An Alternative Positioning Navigation and Timing concept based on Diverse Ranging

An Alternative Positioning Navigation and Timing concept, called Diverse Ranging (DivR) is proposed for sustaining NextGen Performance Based Navigation and Automatic Dependent Surveillance - Broadcast during Global Navigation Satellite System outages. The system consists of a network of ground stations providing navigation signaling services to aircraft. The service is provided by using ground stations to selectively reply to the spontaneous broadcast messages of a small subset of aircraft. These new messages allow avionics to calculate positions in two modes - the Direct-Reply (DR) mode and Non-Reply (NR) mode.

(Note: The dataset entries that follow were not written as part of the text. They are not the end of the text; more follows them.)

We ran LDA on titanium-doped ZrO₂ in the polar Pca2_1 phase, Ti on 6.25% of cation sites ((001) film, -2% biaxial strain, Zr₃₀Ti₂O₆₄ SQS cell, single domain, axis 1 = long axis, axis 3 ∥ P (fluorite reference)) (remark: not checked against measurements) and found that its piezoelectric constant e33 is -1.17 C/m², its piezoelectric constant e31 is -0.79 C/m², its piezoelectric constant e32 is -1.98 C/m², its piezoelectric constant e15 is -0.06 C/m² and its piezoelectric constant e24 is 0.97 C/m².

We ran r²SCAN+rVV10//rev-vdW-DF2 on Ru(0001): cyclo[C(CH₂CH₃)CH₂CH₂CH₂CH₂CH₂]* → cyclo[C(CH₂CH₃)CH₂CH₂CH₂CH₂CH]* + H* (remark: not checked against measurements) and found that its reaction energy (each species adsorbed separately) is -0.72 eV.

We ran RPBE//rev-vdW-DF2 on the reaction BHOH* → BOH* + H* on W(110) and found that its activation barrier from the adsorbed reactant is 0.17 eV.

We ran vdW-DF2 on chlorotrimethylsilane on the clean Mo(110) surface (coverage 0.89 per nm², reacted: split into SiC3H9 (on Mo) and Cl (on Mo), 1 Si-Cl bond opened) (remark: the same calculation in r2SCAN+rVV10 missed its lab check; other products may be lower) and found that its reactive adsorption energy from the gas (negative if exothermic) is -1.30 eV.

We ran r²SCAN+rVV10 on NMe3 adsorbed on α-cristobalite SiO2(101) with 2.4 OSiMe3 and 2.4 OH per nm² (molecular adsorption, coverage 0.61 nm⁻²) (remark: distant slab atoms move, so it may depend on the cell's size; one of several forms of this termination) and found that its shortest hydrogen bond (O-H···N, from the surface's H to the acceptor) is 1.65 Å and its largest change in C-N bond length on adsorption is 0.011 Å.

When the reaction SiH2OCH(CH2N(CH3)2)(CH3)* → SiHOCH(CH2N(CH3)2)(CH3)* + H* on Cu(111) is calculated with optB88-vdW//rev-vdW-DF2 (remark: not checked against measurements), the reaction energy (each species adsorbed separately) is 0.00 eV.

We ran RPBE//rev-vdW-DF2 on the reaction Mo(NH2)I3* → Mo(NH)I3* + H* on Mo/N-terminated β-Mo2N(001) (remark: the program warned about an electronic state; close to its periodic image, so may depend on the cell's size) and found that its activation barrier from the adsorbed reactant is 1.29 eV.

We ran LAK on r²SCAN geometries on a Ga atom (bonded to 4 O at 1.84 to 1.86 Å) in amorphous phase of In-Ga-Zn-O with 1:3:2 cation stoichiometry (defect-free, melt-quenched sample 5) (remark: such values missed their lab check; a learned potential made the glass) and found that its quadrupole coupling C_Q of ⁷¹Ga is -10.4 MHz.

Calculated properties

formula  space group  system  theory  remark  result
monoclinic hafnium oxide  -  Cu–C defect pair (Cu_i–C_O)  HSE06 hybrid DFT  the host may rearrange around C_O–Cu_i(+4); a level of C_O–Cu_i may be missing  (4+/0) charge transition level above the VBM 2.52 eV; (4+/0) charge transition level below the CBM 3.17 eV
Ta2B  I4/mcm  (110) surface, ending in Ta over 2 B  r2SCAN meta-GGA  -  electron work function 3.16 eV
monoclinic CH5ClNO3PZn  P21/c, no. 14  -  HSE06 hybrid DFT  -  calculated Eg (monolayer) 6.53 eV
(100)-oriented rutile magnesium fluoride surface  P42/mnm, no. 136  F-terminated, with Mg beneath, from the bulk band edges  HSE06 hybrid DFT  -  IP 11.59 eV
(112)-oriented tetragonal Ho3PON4 surface  I4/mcm, no. 140  terminated by half a plane of P2O2, with N beneath  r2SCAN meta-GGA  4f levels left out  calculated surface band gap 2.05 eV
(011)-oriented monoclinic Sb2F7 surface  P21/m, no. 11  terminated by half a plane of F, with half a plane of F and F beneath  r2SCAN+rVV10  -  directionally averaged tensile surface stress 0.1 N/m
(11-1)-oriented monoclinic DyK3As2S8 surface  C2/c, no. 15  terminated by half a plane of K, with K and S beneath, from the bulk band edges  HSE06 hybrid DFT  4f levels left out  EA 2.10 eV
CuAu-type In0.5Ga0.5P  -  P self-interstitial  r2SCAN with HSE06 band edges  -  N_unpaired (q = +1) 0.00; N_unpaired (q = 0) 1; N_unpaired (q = -1) 0.00
monoclinic CeNa2Sb2S6  C2/m, no. 12  Sb-on-Ce antisite, at the allowed chemical potentials that minimize its formation energy  r2SCAN+rVV10 with HSE06 band edges  further charges may be stable  E_f(q = +1, EF = E_VBM) -0.11 eV
Zr2I3Br  Pmn21  -  r2SCAN+rVV10  -  calculated smallest direct gap 0.48 eV; calculated electronic band gap Eg with SOC included 0.40 eV
(001)-oriented monoclinic CuNi3 surface  C2/m, no. 12  Ni-terminated, with Ni and Ni beneath  r2SCAN meta-GGA  -  electron work function 4.58 eV
orthorhombic indium(III) selenide (In2Se3)  Imm2, no. 44  Se-on-In antisite, at the allowed chemical potentials that minimize its formation energy  r2SCAN+rVV10 with HSE06 band edges  -  midgap formation energy 1.43 eV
Calculated properties

According to MS0, V5Mo3 in Cmmm has a density of states within about 0.2 eV of the Fermi level of 1.075 states/eV per atom.
At the rev-vdW-DF2 level, InGa<sub>4</sub>As<sub>4</sub>Bi in Imm2, orthorhombic shows a calculated band gap of 0.0 eV.
At the PET-OMAD-S (machine-learned potential) level, CdIn2S4 in I4/m shows a lowest optical phonon at the zone centre (negative if imaginary) of -46.62 cm⁻¹.
According to r²SCAN, FeRh2In in P4/mmm (at 6 GPa) (remark: without LO-TO splitting) has a top optical phonon of 259 cm-1.
According to HSE, MnAgZnIn in P4mm, tetragonal (-2.25% strain along the [110] axis, no transverse cell relaxation) (remark: doubtful: it relaxed to a cell whose proportions differ from the given one's by over 8%) has a lowest optical phonon at the zone centre (negative if imaginary) of 69.38 cm⁻¹.
According to PBEsol+D3(BJ), Sr2IrH5 in I4mm (+3.6% uniaxial strain along [001]) has an energy relative to the unstrained cell of 4.471 meV/atom and a uniaxial stress, positive in tension of 3.110 GPa.
In experiments on MnPt3 (Pm-3m), the net moment is 1.01 μB/atom (give or take 0.08, on a bulk sample). At the r²SCAN+rVV10 level, L12 MnPt3 in Pm-3m shows a net moment of 1.1 μB/atom.
According to HSE, CeZn<sub>2</sub>GaAl in Imm2, orthorhombic has a net moment of 0.2 μB/atom.
According to GGA-PBEsol, Cs<sub>2</sub>NaWF<sub>6</sub> in Fm-3m, cubic has a lowest optical phonon at the zone centre (negative if imaginary) of 54.61 cm⁻¹.
According to AM05, PdNi<sub>2</sub>Ga in P4/mmm, tetragonal (under biaxial strain of -1.6% in the (110) plane) has a volume of 12 Å³/atom.
At the GGA-PBEsol level, Mg4TaNbN6 in Cm (at 5 GPa) shows a volume of 12 Å³/atom.
According to optB88-vdW, Sr<sub>4</sub>SeSBr<sub>4</sub> in C2/m, monoclinic has an energy of formation of -2.4 eV/atom.
According to MACE-MPA-0 (machine-learned potential), Nb3Rh in Fm-3m has a lowest optical phonon at the zone centre (negative if imaginary) of 155.3 cm⁻¹.
According to r²SCAN, Sr<sub>4</sub>SnS<sub>5</sub> in R-3m, rhombohedral has a calculated smallest direct gap of 2.136 eV.
According to DFT-LDA, K2Te5 in C2/m has an energy of formation of -0.5 eV/atom.
According to HSE, Hf<sub>2</sub>Nb<sub>2</sub>CN<sub>3</sub> in P4mm, tetragonal has an energy of formation of -1.3 eV/atom.
At the r²SCAN level, ZrMo<sub>2</sub>Se<sub>8</sub> in C2/m, monoclinic (remark: doubtful: it includes the strain energy of another functional's geometry) shows an energy of formation of -0.5 eV/atom.
According to GGA-PBEsol, VRuNiAu in Pmmm has a volume of 13 Å³/atom.
At the DFT-LDA level, GaAl2PSb2 in Imm2 shows a volume of 25 Å³/atom.
At the r²SCAN level, Fr<sub>2</sub>Na<sub>3</sub>I<sub>5</sub> in C2/m, monoclinic shows a mean electron mass of 0.31 m_e.
At the GFN1-xTB (tight binding) level, B<sub>2</sub>NP in P-4m2, tetragonal (external pressure of 4 GPa) shows a volume of 9 Å³/atom.
According to AM05, FeSnSi in I4/mmm, tetragonal (remark: doubtful: it includes the strain energy of another functional's geometry) has an energy of formation of -0.2 eV/atom.
According to GGA-PBEsol, AuInTe<sub>2</sub> in P-4m2, tetragonal has an elastic constant C44 of 21.72 GPa, a Poisson's ratio (Hill average) of 0.364, a longitudinal speed of sound in a polycrystal of 3.127 km/s, a transverse speed of sound in a polycrystal of 1.445 km/s and an elastic Debye temperature of 151.6 K.
According to MACE-MPA-0+D3(BJ) (machine-learned potential), Rb<sub>2</sub>ThPbS<sub>4</sub> in P2/m, monoclinic has a bulk modulus of 35 GPa.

The DR mode is used by aircraft receiving addressed replies from the ground stations and is based on observed round-trip range measurements. The NR mode is used by aircraft receiving ground station replies that are addressed to other aircraft, and the processing is based on pseudorange and echoed pseudorange measurements. Timing signal broadcasts are also sent by the ground stations, which are synchronized using aircrafts´ position broadcasts. The following analyses were conducted in order to characterize the performance of DivR: (1) nominal error overbounding and a preliminary Fault Modes and Effects Analysis, (2) initial integrity and continuity risk allocations based on Targeted Level of Safety Fault Tree Analysis, (3) theoretical derivations of the Navigation System Error (NSE) and Horizontal Protection Level (HPL) performance bounds, and (4) a terminal case study based on Washington Dulles International Airport for which the NSE, nominal-condition HPL, and spectrum impact were analyzed. The results show that DivR meets the required navigation accuracy and integrity requirements under nominal conditions for terminal operations in both low and high interference environments, with 99% availability and a 1-sec update interval. Further analyses are required to evaluate the performance under faulted conditions and evaluate time to alert and continuity perfo- mance. Timing service synchronization accuracy is expected to be sub-microsecond.